As, always you touch my heart with your stories, perspective, and writing. I have the same question you do, how does one continue to smile when the world will never be 100% perfect again? So many people have to do it, and I wonder how?
Mom On A Line says
Your words touched me so deeply–I was sitting in tears reading of your friend and her mom. I don’t know what it is like to lose a child, but I know that smile.
My great aunt lost a baby girl and then a teenage son to Leukemia. I always knew that my aunt was a very special person but never understood just how amazingly strong she was until I had children (alive and dead). After Jake died, I did ask her if there was a secret – she did not know one but just watching her continue to live in this world without her children helps me to try to do the same.

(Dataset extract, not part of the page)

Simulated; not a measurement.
{"material": "amorphous SiO₂/largely crystalline HfO₂ with an oxide layer of 75% B and 25% Li", "family": "dipole layers between amorphous silica and largely crystalline hafnia", "design": {"dopant": "Li", "codopant": "B", "share": 75}, "added_cations_1e14_per_cm2": {"B": 5.44, "Li": 1.81}, "method": "Learned potentials made this structure. NEP89 quenched the two films, and PET-MAD relaxed them, and then, with every mass set to 25 u, melted the middle of the stack at 5000 K, held it at 3200 K for 4.5 ps, cooled it to 1400 K in 9 ps and then to 100 K, and relaxed it. r²SCAN at 500 eV (PAW, Γ point, dipole correction) then relaxed it for up to 12 steps, towards 0.12 eV/Å. Atoms tagged 0 stayed where the potentials put them, and those tagged 2 moved as one body. The undoped stacks' and crystalline oxides' values were calculated beforehand in the DFT code, with the same PAW files. A threshold shift is the vacuum step of a blank, which is the same stack with a layer of HfO₂, less this stack's.", "check_against_measurements": "This method missed its check: for six elements, differences between mean shifts were 0.32 V off, where 0.25 was allowed and predicting no change gives 0.44. That supports a large change's direction, and not its size. The other quantities are unchecked. No measured shift was compared for B. No measured shift was compared for Li.", "limits": "There is no silicon channel, gate metal or fixed charge, and the layer was put at the interface by hand. The potentials have no explicit long-range electrostatics. PET-MAD's energies favour large dipoles more than r²SCAN's do, so it probably exaggerates differences between layers. The slab's free faces can set its gap. The melt's height is fixed by an assumed volume for each oxide, which the added thickness mostly repeats.", "note": "This is one small glass. Its step scatters from glass to glass by 0.6 to 1.2 V, depending on the layer, so only the mean of many is a prediction. A state's shares are as the DFT code divides it among the atoms, and another division would give other shares.", "zero_of_the_shifts": "The blank only adds HfO₂ to HfO₂, which should shift nothing, yet its vacuum step lies 0.26 ± 0.05 V from that of the stack with no layer, for an unknown cause. So the zero of these shifts is unsure by about that much, and those from the blank were mostly more negative than the measured ones.", "threshold_shift_of_all_cells_V": {"mean": -0.619, "standard_error": 0.096, "cells": 128, "mean_from_the_stack_with_no_layer": -0.355}, "r2SCAN": {"vacuum_step_hafnia_less_silica_eV": -1.388, "slab_gap_eV": 4.447, "highest_filled_state_shares": {"Si": 0.02, "O": 0.93, "Hf": 0.04, "B": 0.01, "Li": 0.0}, "lowest_empty_state_shares": {"Si": 0.0, "O": 0.4, "Hf": 0.6, "B": 0.0, "Li": 0.0}, "threshold_shift_V": -0.694, "largest_force_left_eV_per_angstrom": 0.105, "dopants": {"B": {"effective_coordination_number": 2.95, "oxygen_bond_angstrom": 1.372, "share_of_its_oxygens_on_Si": 0.65, "share_of_its_oxygens_on_Hf": 0.29}, "Li": {"effective_coordination_number": 3.7, "oxygen_bond_angstrom": 1.987, "share_of_its_oxygens_on_Si": 0.62, "share_of_its_oxygens_on_Hf": 0.62}}, "Si_O_Si_bridges": 40, "oxygens_on_one_Si": 16, "O_O_bonds": 0}, "structure_from_the_learned_potentials": {"cell_angstrom": [10.5, 10.5, 28.0], "elements": "Si Si Si O O Si O Si O O O O O Si O Si O Si O O O Si O O Si O O O O O Si Si Si O Si Si O Si O O O O Si O Si O O O O O Si Si O O O Si Si O O O Si O O Si O O O O O O O O Hf O O O Hf O O O O O O O O O O O Hf Hf O O O O Hf O Hf Hf Hf Hf Hf O O O O Hf O Hf O Hf Hf O O O O Hf O O Hf O Hf Hf Hf O O Hf Hf O Hf Hf O O O O Hf O O O O O O O O O B O Li O B B O Li O B O O O O B O B O", "tags": "100000100111101010100010000011111100110000011010001111111110111101101000122212212212222111111221112121211212122211211122211221112212212111221221111111111111111111", "positions_angstrom": [[3.033, 5.768, 11.081], [4.351, 6.326, 8.666], [2.448, 8.462, 7.818], [2.838, 4.144, 5.977], [7.627, 9.33, 5.12], [5.653, 1.527, 7.567], [5.172, 0.715, 8.908], [7.677, 0.293, 5.814], [6.146, 0.677, 6.248], [9.709, 8.416, 15.269], [8.391, 1.275, 14.213], [4.387, 6.185, 10.313], [2.293, 7.197, 11.288], [7.079, 5.138, 5.92], [9.528, 8.697, 9.747], [1.261, 4.443, 6.227], [2.356, 4.876, 9.946], [0.442, 7.311, 6.168], [4.173, 9.157, 10.604], [1.574, 8.473, 6.434], [0.241, 3.421, 5.426], [9.214, 2.897, 5.742], [8.687, 4.279, 11.029], [8.537, 1.519, 5.083], [8.112, 7.9, 5.75], [5.745, 7.101, 8.508], [7.882, 7.853, 7.371], [10.353, 6.924, 7.619], [0.326, 3.408, 10.224], [8.932, 10.291, 11.831], [0.026, 7.539, 9.13], [9.547, 10.252, 10.324], [7.893, 5.168, 13.811], [0.095, 6.09, 9.885], [7.291, 6.694, 8.36], [4.309, 4.074, 6.656], [1.783, 6.39, 14.221], [2.708, 7.798, 14.446], [3.362, 9.729, 8.165], [4.557, 2.524, 6.968], [8.149, 4.062, 5.358], [8.451, 0.153, 7.232], [8.473, 1.536, 8.1], [0.536, 0.38, 10.215], [3.951, 10.378, 9.515], [7.405, 5.312, 7.512], [1.433, 8.349, 9.074], [3.285, 7.091, 7.732], [7.002, 2.208, 8.17], [9.685, 7.836, 5.315], [3.036, 8.6, 11.66], [10.041, 3.568, 11.64], [7.832, 6.3, 9.906], [3.032, 4.933, 12.482], [10.044, 2.104, 12.362], [9.421, 0.749, 13.058], [1.38, 2.962, 15.994], [8.761, 0.938, 9.561], [8.535, 2.828, 16.005], [4.376, 4.826, 8.09], [1.748, 4.907, 13.495], [6.377, 5.355, 14.375], [1.738, 3.752, 14.636], [0.86, 4.696, 9.414], [0.984, 4.418, 7.847], [2.834, 0.834, 10.203], [1.491, 8.858, 14.744], [9.368, 2.627, 7.34], [3.558, 8.269, 13.137], [7.318, 6.586, 5.185], [1.026, 5.926, 5.59], [5.529, 4.662, 5.73], [1.4, 9.919, 18.806], [3.834, 6.434, 21.094], [6.321, 1.188, 22.853], [3.834, 9.933, 21.096], [6.53, 2.946, 18.827], [6.363, 6.434, 20.896], [1.116, 6.43, 20.918], [5.247, 4.629, 19.206], [6.32, 4.685, 22.851], [3.521, 1.18, 22.914], [5.255, 1.208, 19.258], [8.76, 8.182, 22.917], [1.075, 4.68, 22.874], [6.321, 8.19, 22.846], [9.09, 2.927, 21.102], [5.774, 3.083, 14.789], [6.709, 9.98, 18.728], [3.946, 8.154, 17.552], [5.287, 8.167, 19.266], [7.732, 4.482, 18.372], [2.651, 2.958, 17.065], [6.362, 9.941, 20.892], [2.372, 6.431, 22.497], [9.01, 5.541, 14.943], [1.283, 6.391, 18.792], [9.091, 4.955, 16.915], [10.208, 1.179, 21.397], [9.382, 1.061, 17.219], [7.613, 9.932, 22.481], [2.478, 8.185, 19.022], [1.117, 9.932, 20.916], [2.535, 4.635, 19.067], [10.462, 4.698, 19.302], [2.372, 2.929, 22.497], [8.104, 9.98, 17.114], [10.205, 4.678, 21.399], [7.795, 8.273, 18.985], [7.613, 6.432, 22.484], [2.372, 9.931, 22.498], [9.09, 9.93, 21.1], [10.454, 8.149, 19.208], [2.453, 1.246, 19.025], [6.365, 2.93, 20.894], [1.306, 3.074, 18.866], [10.389, 1.364, 19.01], [3.778, 7.919, 15.582], [7.613, 2.928, 22.483], [3.52, 8.181, 22.913], [4.952, 4.683, 21.378], [3.964, 4.86, 17.493], [6.665, 6.522, 18.756], [1.118, 2.925, 20.915], [3.836, 2.932, 21.098], [9.248, 8.248, 17.434], [3.955, 1.027, 17.627], [2.692, 6.376, 17.324], [4.951, 8.185, 21.375], [4.953, 1.183, 21.377], [5.245, 9.899, 17.402], [1.076, 8.182, 22.874], [8.759, 4.678, 22.915], [10.484, 6.471, 17.166], [10.206, 8.181, 21.399], [7.959, 6.646, 17.148], [0.085, 9.894, 17.307], [2.742, 9.953, 17.221], [1.077, 1.183, 22.874], [8.763, 1.178, 22.916], [7.774, 1.414, 18.566], [9.09, 6.431, 21.105], [3.519, 4.683, 22.912], [5.241, 6.472, 17.408], [5.476, 4.454, 14.872], [8.171, 3.552, 13.672], [1.935, 0.043, 15.568], [1.905, 9.76, 11.744], [8.308, 2.593, 14.65], [1.746, 0.181, 10.74], [4.337, 4.777, 15.508], [0.012, 6.728, 15.14], [0.397, 4.615, 12.608], [8.144, 5.552, 11.067], [7.942, 5.998, 12.378], [5.312, 2.792, 17.137], [4.243, 1.374, 15.601], [10.436, 10.298, 13.88], [5.092, 2.384, 15.74], [0.712, 1.513, 15.924], [0.116, 9.16, 14.626], [0.334, 3.74, 17.006]]}, "structure_after_r2SCAN": {"cell_angstrom": [10.5, 10.5, 28.0], "elements": "Si Si Si O O Si O Si O O O O O Si O Si O Si O O O Si O O Si O O O O O Si Si Si O Si Si O Si O O O O Si O Si O O O O O Si Si O O O Si Si O O O Si O O Si O O O O O O O O Hf O O O Hf O O O O O O O O O O O Hf Hf O O O O Hf O Hf Hf Hf Hf Hf O O O O Hf O Hf O Hf Hf O O O O Hf O O Hf O Hf Hf Hf O O Hf Hf O Hf Hf O O O O Hf O O O O O O O O O B O Li O B B O Li O B O O O O B O B O", "tags": "100000100111101010100010000011111100110000011010001111111110111101101000122212212212222111111221112121211212122211211122211221112212212111221221111111111111111111", "positions_angstrom": [[3.01, 5.88, 11.052], [4.351, 6.326, 8.666], [2.448, 8.462, 7.818], [2.838, 4.144, 5.977], [7.627, 9.33, 5.12], [5.653, 1.527, 7.567], [5.171, 0.736, 8.904], [7.677, 0.293, 5.814], [6.146, 0.677, 6.248], [9.537, 8.83, 15.172], [8.275, 1.626, 14.198], [4.389, 6.222, 10.309], [2.282, 7.318, 11.205], [7.079, 5.138, 5.92], [9.543, 8.783, 9.823], [1.261, 4.443, 6.227], [2.33, 4.96, 9.941], [0.442, 7.311, 6.168], [4.167, 9.254, 10.604], [1.574, 8.473, 6.434], [0.241, 3.421, 5.426], [9.214, 2.897, 5.742], [8.605, 4.471, 11.04], [8.537, 1.519, 5.083], [8.112, 7.9, 5.75], [5.745, 7.101, 8.508], [7.882, 7.853, 7.371], [10.353, 6.924, 7.619], [0.25, 3.538, 10.222], [8.904, 10.495, 11.905], [-0.006, 7.613, 9.125], [9.52, 10.347, 10.394], [7.787, 5.532, 13.782], [0.08, 6.172, 9.882], [7.291, 6.694, 8.36], [4.309, 4.074, 6.656], [1.675, 6.683, 14.176], [2.597, 8.09, 14.412], [3.362, 9.729, 8.165], [4.557, 2.524, 6.968], [8.149, 4.062, 5.358], [8.451, 0.153, 7.232], [8.473, 1.536, 8.1], [0.482, 0.531, 10.248], [3.929, 10.433, 9.491], [7.405, 5.312, 7.512], [1.398, 8.417, 9.042], [3.285, 7.091, 7.732], [7.002, 2.208, 8.17], [9.685, 7.836, 5.315], [3.006, 8.714, 11.62], [9.978, 3.814, 11.621], [7.858, 6.456, 9.881], [2.982, 5.134, 12.49], [9.947, 2.39, 12.38], [9.329, 1.06, 13.075], [1.223, 3.404, 15.937], [8.704, 0.964, 9.573], [8.356, 3.216, 15.97], [4.376, 4.826, 8.09], [1.657, 5.212, 13.433], [6.263, 5.816, 14.274], [1.636, 4.054, 14.545], [0.838, 4.78, 9.394], [0.984, 4.418, 7.847], [2.794, 0.908, 10.112], [1.358, 9.133, 14.657], [9.368, 2.627, 7.34], [3.497, 8.407, 13.101], [7.318, 6.586, 5.185], [1.026, 5.926, 5.59], [5.529, 4.662, 5.73], [1.198, 10.459, 18.693], [3.644, 6.992, 20.983], [6.131, 1.745, 22.742], [3.644, 10.491, 20.985], [6.326, 3.461, 18.716], [6.173, 6.992, 20.786], [0.926, 6.988, 20.807], [5.05, 5.155, 19.095], [6.13, 5.243, 22.74], [3.331, 1.738, 22.803], [5.046, 1.761, 19.149], [8.571, 8.739, 22.806], [0.885, 5.238, 22.763], [6.131, 8.748, 22.736], [8.9, 3.485, 20.991], [5.528, 3.59, 14.644], [6.511, 10.502, 18.627], [3.766, 8.707, 17.474], [5.104, 8.724, 19.162], [7.541, 4.996, 18.324], [2.496, 3.458, 16.998], [6.173, 10.499, 20.782], [2.182, 6.989, 22.386], [8.884, 5.915, 14.919], [1.108, 6.943, 18.693], [8.959, 5.456, 16.932], [10.018, 1.736, 21.286], [9.175, 1.546, 17.147], [7.424, 10.49, 22.37], [2.29, 8.733, 18.932], [0.927, 10.49, 20.805], [2.341, 5.173, 18.962], [10.246, 5.244, 19.161], [2.182, 3.487, 22.386], [7.899, 10.482, 17.022], [10.015, 5.236, 21.288], [7.599, 8.792, 18.883], [7.423, 6.989, 22.373], [2.182, 10.489, 22.387], [8.9, 10.487, 20.989], [10.261, 8.688, 19.11], [2.263, 1.778, 18.928], [6.175, 3.488, 20.783], [1.134, 3.604, 18.769], [10.204, 1.875, 18.923], [3.656, 8.394, 15.527], [7.423, 3.486, 22.372], [3.331, 8.739, 22.802], [4.762, 5.241, 21.267], [3.785, 5.406, 17.388], [6.487, 7.036, 18.658], [0.928, 3.483, 20.804], [3.646, 3.49, 20.987], [9.05, 8.755, 17.338], [3.753, 1.557, 17.518], [2.51, 6.915, 17.23], [4.761, 8.743, 21.264], [4.763, 1.741, 21.266], [5.056, 10.443, 17.297], [0.886, 8.74, 22.763], [8.569, 5.236, 22.804], [10.32, 6.998, 17.08], [10.016, 8.739, 21.288], [7.796, 7.13, 17.069], [-0.111, 10.376, 17.193], [2.545, 10.48, 17.11], [0.887, 1.74, 22.763], [8.573, 1.735, 22.805], [7.573, 1.922, 18.492], [8.901, 6.988, 20.994], [3.33, 5.24, 22.801], [5.063, 7.007, 17.33], [5.304, 4.965, 14.755], [8.017, 3.91, 13.654], [1.714, 0.477, 15.406], [1.872, 9.865, 11.694], [8.175, 2.957, 14.619], [1.713, 0.295, 10.7], [4.183, 5.346, 15.404], [-0.137, 7.136, 15.071], [0.322, 4.918, 12.528], [8.124, 5.756, 11.06], [7.928, 6.287, 12.323], [5.135, 3.317, 16.999], [4.024, 1.888, 15.492], [10.424, 10.73, 13.924], [4.878, 2.897, 15.612], [0.532, 1.975, 15.919], [0.009, 9.52, 14.576], [0.202, 4.264, 16.891]]}, "run_times": ["melt and quench of 2 cells with the learned potential PET-MAD, 64 runs (162 atoms): 2,270 to 5,914 s each on 4 vCPUs (AMD EPYC, Intel Xeon).", "r²SCAN relaxation, 128 runs (162 atoms): 100 to 643 s each on 16 vCPUs (AMD EPYC, Intel Xeon).", "HSE06 single point, 4 runs (162 atoms): 391 to 588 s each on 16 vCPUs (AMD EPYC)."]}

Sending hope and hugs to you and your friends family. xo
Oh wow, I can’t even imagine going through such loss twice as you have and as your aunt has. I know my friend’s mom can still barely talk about that time. I think we all just keep taking it one day at a time.
Jen @ Real Life Parenting says
This is just so touching. You move me every time. You have such a way with words that I can feel your pain and loss while I feel your positivity and hopeful spirit simultaneously.
What an amazing compliment, thanks so much Jen.
Kelly K @ Dances with Chaos says
Your words are beautiful as always, even when they bring tears to my eyes.
I hope someday the smile will be for you.
Bad Parenting Moments says
It is always a wonder to me…the perseverance of the grieving. I think of all of you so often. You get up, even if you don’t want to. You smile when you feel like crying. It is a beautiful and heartbreaking thing. This is a lovely tribute to your friend.
Thanks so much, I think of her so often and how in the world she made it through losing a child at such an age. I just can’t even imagine.
My daughter’s boyfriend just turned 18 and he has T-cell lymphoma. I just learned of these walks (thru another blog) and we are excited to participate this year.
So sorry for the loss of your friend.
So glad you are participating, wishing the best to your daughter’s boyfriend.